29 books27 followers
Ada Louise (Landman) Huxtable (b. March 14, 1921, in New York, NY) is an architecture critic and writer on architecture. In 1970 she was awarded a Pulitzer Prize for "distinguished criticism." Her father, Michael Landman, was co-author (with his brother, Rabbi Isaac Landman) of the play "A Man of Honor."

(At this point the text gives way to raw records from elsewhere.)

DFT results

Calculations on SbSeI in Pnma with r2SCAN+rVV10 yield a hole mass in the heaviest direction of 1.57 mₑ, a density-of-states mass of the holes of 3.59 mₑ, a holes' distance to the next band at their edge of 0.09 eV, a holes' least distance to the next band, among the states near their edge of 0.00 eV and a mean mass of the heavier carrier of 1.21 mₑ.
Calculations on Rb2AgBr3 in Pnma with r2SCAN+rVV10 (remark: or more) yield a hole mass in the heaviest direction of 50 mₑ.
With r2SCAN meta-GGA, we obtain for Na3SbSe3 in P213, No. 198 a hole mass in the heaviest direction of 5.60 mₑ, a holes' distance to the next band at their edge of 0.05 eV, an electrons' least distance to the next band, among the states near their edge of 0.00 eV, a holes' least distance to the next band, among the states near their edge of 0.00 eV, a distance from the electrons' edge to the other spin's of 0.00 eV and a distance from the holes' edge to the other spin's of 0.00 eV.
Calculations on KCuAl2Se4 in Ama2 with r2SCAN+rVV10 (remark: or more) yield a hole mass in the heaviest direction of 50 mₑ.
With r2SCAN meta-GGA, we obtain for Mn2Ba2SbAsF2 in P4mm, No. 99 (remark: or more) a hole mass in the heaviest direction of 50 mₑ.
Calculations on AgRbTe in I41md, No. 109 with r2SCAN+rVV10 yield a hole mass in the heaviest direction of 1.79 mₑ, a holes' distance to the next band at their edge of 0.61 eV, an electrons' least distance to the next band, among the states near their edge of 1.89 eV and a holes' least distance to the next band, among the states near their edge of 0.46 eV.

Ada Louise Landman received an A. B. (magna cum laude) from Hunter College, CUNY in 1941. In 1942, she married industrial designer L. Garth Huxtable, and continued graduate study at New York University from 1942-50. She served as Curatorial Assistant for Architecture and Design at the Museum of Modern Art in New York from 1946-50. She was a contributing editor to Progressive Architecture and Art in America from 1950-63 before being named the first architecture critic at The New York Times, a post she held from 1963-82. She has received grants from the Graham Foundation for a number of projects, including the book "Will They Ever Finish Bruckner Boulevard?".

She is currently the architecture critic for The Wall Street Journal.

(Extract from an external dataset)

Ru (0001), bare, reaction [C5H14NSi]* + Ti(NMe2)4 → NMe2* + [C5H14NSi]Ti(NMe2)3* (Ti(NMe2)4 = tetrakis(dimethylamido)titanium) at a full inhibitor layer of (dimethylamino)trimethylsilane (bound by SiMe3(NMe2) → SiC5H14N* + ½ H2; 1.9 per nm²), 1.57 nm² cell, gas at 10 Pa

John Costonis, writing of how public aesthetics is shaped, used her as a prime example of an influential media critic, remarking that "the continuing barrage fired from [her] Sunday column... had New York developers, politicians, and bureaucrats, ducking for years." He reproduces a cartoon in which construction workers, at the base of a building site with a foundation and a few girders lament that "Ada Louise Huxtable already doesn't like it!" (Costonis,1989)

Carter Wiseman writes, "Huxtable's insistence on intellectual rigor and high design standards made her the conscience of the national architectural community." (Wiseman, 2000)

She has written over ten books on architecture, including a 2004 biography of Frank Lloyd Wright for the Penguin Lives series.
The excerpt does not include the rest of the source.